The Shaman Within: Part 2 of 3

by Ray Grigg

Mike Bell, a former monk who once worked in social services in Canada’s Arctic, and is now an environmental activist and teacher in the Comox Valley, initiated a six-part series of “talks” and conversations entitled Climate Change, the New Cosmology and Earth Spirituality. Much of his material was inspired by his long-time friend and mentor, the famous theologian and philosopher, Thomas Berry.

As an effective teacher who learned some important lessons from his old friend and mentor, Bell offered an anecdote that provided an important insight into our disconnection from nature and how our resulting behaviour is contributing to the plethora of serious environmental problems now looming so threateningly around us.

Bell recounted an occasion when Thomas Berry was invited to talk to a group of high school students. He wanted them to understand the depth of our problem by giving them a sense of our spiritual predicament. As Bell recalled, the term autism came to mind, and [Berry] asked if anyone in the class could define what that meant, unsure if he would get a clear answer. A student jumped up and explained, “Autism is about people being so locked up in themselves that no one and nothing else can get in.”

This, Berry thought, is exactly what has happened to the human community in our times. “We are talking only to ourselves. We are not talking to the rivers, we are not listening to the wind and stars. We have broken the great conversation. By breaking that conversation we have shattered the universe. All the disasters that are happening now are a consequence of that spiritual autism.”

If, then, we are going to mend our environmental problems, the first thing we need to do is to reconnect to Earth, to break out of the autistic isolation that lets nothing else in. This is why Berry believed that “The Great Work” of our day-to-day lives cannot be done by the priest or the prophet, but only by the shaman.

Shamans, although they may seem distant and primitive to us now, have been part of our human history for millennia, serving as a powerful connection between ourselves and the natural world.
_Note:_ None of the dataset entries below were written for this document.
Calculated properties

As measured, unstrained Mo2C (alpha-Mo2C, orthorhombic, Pbcn) has a band gap of 0 eV (a metal, no gap).
Task: estimate the OFR2 result for orthorhombic molybdenum hemicarbide (under biaxial strain of +1.5% in the (100) plane).
Answer: calculated electronic band gap 0.00 eV

Task: estimate the PET-OMat-S (machine-learned potential) result for tetragonal Nb₃Ag [P4/nmm, tetragonal].
Answer: softest optical mode frequency at q = 0 (negative if unstable) 33.97 cm-1

Task: estimate the HISS result for monoclinic Cr₃W₆Mo₂ [C2/m, monoclinic].
Answer: calculated electronic band gap 0.00 eV

Q: What does PBEsol give for orthorhombic MnFe₁₄Co [Cmmm, orthorhombic] (uniaxially strained by -0.5% along [100])?
A: The electronic density of states near the Fermi level (within about 0.4 eV) is 0.988 states/eV per atom, the spin polarisation of the electronic states near the Fermi level is 31.21 %, the highest spin magnetic moment among all atomic sites is 2.290 μB, the strain energy is 0.197 meV atom⁻¹ and the σ (uniaxial, tension positive) is -1.052 GPa.

Task: estimate the BEEF-vdW result for cubic BaSrHgPb [F4̄3m, cubic].
Answer: longitudinal sound velocity vl (polycrystalline) 2.593 km/s, shear sound speed (polycrystalline) 1.567 km/s and ΘD (elastic) 154.1 K

Task: estimate the PBEsol result for PrMo2Si2C [P4/mmm].
Answer: electronic density of states near the Fermi level (within about 0.2 eV) 0.504 states/eV per atom

Task: estimate the vdW-DF-cx result for trigonal Cu₇Au₂ [P3̄1m, trigonal] (remark: doubtful: it includes the strain energy of another functional's geometry).
Answer: E_f 0.04 eV atom⁻¹

Task: estimate the PBEsol result for tetragonal Pb₂SeTe [P4/mmm, tetragonal].
Answer: atomic volume 31.0 Å³ per atom

Q: What does r2SCAN give for Cu3Al [P63/mmc] (-1.5% biaxial strain in the (10-10) plane)?
A: The calculated electronic band gap is 0.00 eV.

Measurements on BiO2 (P21/m) find a volume of 23.80 Å³/atom (298 K, diffraction).
Task: estimate the PET-OMat-S (machine-learned potential) result for tetragonal BiO₂ (dibismuth tetroxide) [P4₂/mnm, tetragonal].
Answer: atomic volume 16.0 Å³ per atom

In the lab, CdTe (zincblende, F-43m) shows a Poisson's ratio of 0.41.
Q: What does PET-OMAD-S+D3(BJ) (machine-learned potential) give for rhombohedral CdTe (cadmium(II) telluride) [R3̄m, rhombohedral]?
A: The stiffness matrix element C44 is 23.93 GPa and the Poisson's ratio from the Hill-averaged bulk and shear moduli is 0.292.

Task: estimate the LDA result for orthorhombic PtAgCu₂ [Pmm2, orthorhombic] (remark: doubtful: it includes the strain energy of another functional's geometry).
Answer: E_f 0.05 eV atom⁻¹

Q: What does r2SCAN give for cubic Sc₃GeN [Pm3̄m, cubic] (P = 12 GPa)?
A: The atomic volume is 15.1 Å³ per atom.

Q: What does r2SCAN give for monoclinic Mg₃Y₂CuAu [C2, monoclinic] (C2 site ordering)?
A: The electronic density of states near the Fermi level (within about 0.4 eV) is 0.582 states/eV per atom and the energy relative to the Amm2 ordering is 5.067 meV atom⁻¹.

Task: estimate the LDA result for Ca2Ir4InGe3 [P-4m2].
Answer: electronic density of states near the Fermi level (within about 0.2 eV) 0.439 states/eV per atom

Q: What does r2SCAN give for orthorhombic Au₂HgSnS₂Te₂ [Fmm2, orthorhombic]?
A: The crystallographic density Dx is 7.498 g/cm^3, the unit cell dimension b is 8.837 Å and the average distance from the Au site to its 4 nearest neighbors is 2.631 Å.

They preceded any notion of religion and were once the primary means by which we maintained a harmonious relationship with each other and the natural world upon which we were totally dependent.
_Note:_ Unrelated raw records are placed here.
crystal & space group & case & theory & remark & result & measured \\
\hline
zinc-blende BP & F-43m & (110) surface, 4.8 Å film & HSE & doubtful: the step to a band edge, which was taken from another method's bands, may not hold here & electron affinity 5.88 eV & - \\
Cd3ZnSe3Te & P3m1, No. 156 & substitutional Cl on the Te site (ClTe), site fraction 1/4 & MACE-MPA-0 (machine-learned potential) & - & substitution energy E_sub -0.15 eV & - \\
Lu-Ir-Cu-Zn compound Lu4IrCuZn2 & R-3m, No. 166 & - & SevenNet-l3i5 (machine-learned potential) & - & Hill-averaged shear modulus GH 25.15 GPa; modulus of elasticity (Hill average) 68.57 GPa; elastic stiffness coefficient c11 117.4 GPa; elastic stiffness coefficient c12 63.85 GPa; elastic stiffness coefficient c13 66.64 GPa; elastic stiffness coefficient c33 123.7 GPa & - \\
ScAlTa2O8 (scandium aluminum tantalum oxide) & Imm2, No. 44 & substitutional F on the O site (FO) (site 1 of 4), site fraction 1/24 & GGA-PBE & - & lattice parameter along the a axis 6.710 Å; b 6.644 Å; unit-cell parameter c 6.162 Å; average distance from the dopant site to its 3 nearest neighbors 2.184 Å; lattice volume change on a per-atom basis 0.550 % & - \\
ordered AlSe0.5S0.5 & P-6m2, No. 187 & substitutional As on the S site (AsS), site fraction 1/18 & PBE+D3(BJ) & - & net μ_spin per cell 1 Bohr magnetons; largest single-site spin moment (m_max) 0.139 Bohr magnetons & - \\
HfTe2 (hafnium telluride) & P-3m1, No. 164 & sheet, thickness 1 layer & r²SCAN & doubtful: it includes the strain energy of another functional's geometry & E_f -0.96 eV per atom & - \\
NaC (sodium carbide) & I41/acd, No. 142 & (1 1 0) face, 4.8 Å slab & GGA-PBEsol & - & surface energy γ 0.41 J m⁻² & - \\
InGa2P3 & I-4m2 & Si substituting for In, 1 in 5 & GGA-PBEsol & - & computed maximum bandgap in the neighbourhood of the Fermi energy 1.322 eV; computed HOMO-LUMO gap 0.000 eV & - \\
GeCSi10 & P1, No. 1 & - & r²SCAN & - & lattice parameter along the a axis 3.753 Å; b 7.491 Å; unit-cell parameter c 8.367 Å & - \\
ZrN (zirconium nitride) & P63/mmc, No. 194 & (10-10) face, 5.5 Å slab & GGA-PBE & - & work function Φ 3.46 eV & ZrN (Fm-3m): work function = 3.9 eV \\
IrMoO5 (iridium molybdenum oxide) & Amm2, No. 38 & (0 1 0) face, 9.9 Å slab & r²SCAN & - & work function Φ 5.34 eV & - \\
Al5InTe3Se3 & - & sheet & GGA-PBEsol & doubtful & electron affinity 3.65 eV & - \\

The trances, rituals, divinations and healings of long ago may now seem rather fanciful in an age of science. But the essential function of the shaman can be transferred easily to our contemporary culture for a new relevance. While the historic shaman addressed issues of both physical and spiritual sickness, the modern shaman is needed to address issues of psychic and environmental health. Indeed, with only minor adjustments in language and thought, we are beginning to recognize that we are both unwell, and as dependent on nature as our ancient ancestors. If Thomas Berry is correct, we are only going to survive our unfolding environmental challenges by ending our autistic condition and re-establishing a meaningful communion with Earth. This is a truth that we have long forgotten but always known. The shaman’s function, therefore, is mostly unchanged.
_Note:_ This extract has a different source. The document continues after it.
Calculated properties

WC-type NbN (112̄0) surface, 4.4 Å film; DFT (PBE); electron work function: 3.81 eV; vs observed: NbN (phase not stated): work function = 3.92 eV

According to r2SCAN+rVV10 shifted to the HSE06 gap, K$_{3}$NaTe$_{4}$ in Immm, #71 has a refractive index at long wavelengths of 2.17, an electronic permittivity of 4.69, a refractive index at 589 nm of 2.38, a birefringence at long wavelengths of 0.760, a birefringence at 589 nm of 1.121 and an onset of direct absorption at 1 per μm of 2.84 eV.
At the DFT-r2SCAN level, MgPd4Ga3 in R3 shows a states at the Fermi level per eV per atom of its element (Pd 4d) of 0.24, a states at the Fermi level per eV per atom of its element (Ga 4s) of 0.12 and a states at the Fermi level per eV per atom of its element (Ga 4p) of 0.47.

In actuality, the psychology that supports an argument for the shaman’s new relevance is not so difficult to find. Artists of all sorts, including anyone in any kind of creative enterprise, can attest to the insights that derive from the sense of perspective coming from being distant from the mundane world. The paradoxical feeling of a separated connectedness that inspires music, poetry, ideas and inventions produces the same insights induced by the shamanic out-of-body experience. The spirit of shamans are alive and well in our modern culture as artistic creativity and environmental conscience. And this spirit is also amply evident in the scholarship of scientists and philosophers, in those empirical pursuits that require a delicate balance of detachment and engagement. The Canadian media guru, Marshall McLuhan, would probably have placed all these people in the august company of shamans by defining them all as “early warning systems”.

The shaman’s calling derives from some awareness of alarm, some sense of actual discord that either exists in the present or is pending between the present and the future. This awareness doesn’t come from being fully immersed in the moment, but from being in that special disembodied place between the disconnected and connected. Experiencing simultaneously from both outside and inside the culture provides powerful insights that are not available to others who are fully committed and narrowly engaged by their autistic focus.

So the shaman, by definition, is marginal, on the fringe of the normal and conventional, engaged in selfless public service that has nothing to do with personal gain or prestige. The role of advisor, mediator or healer falls to the shaman because of a calling, not because of a desire or intention. This alone makes the attributes of the shaman unusual, special and suspect in an autistic culture that is unfamiliar with a comprehensive consciousness able to derive insights by giving simultaneous attention to both detail and context.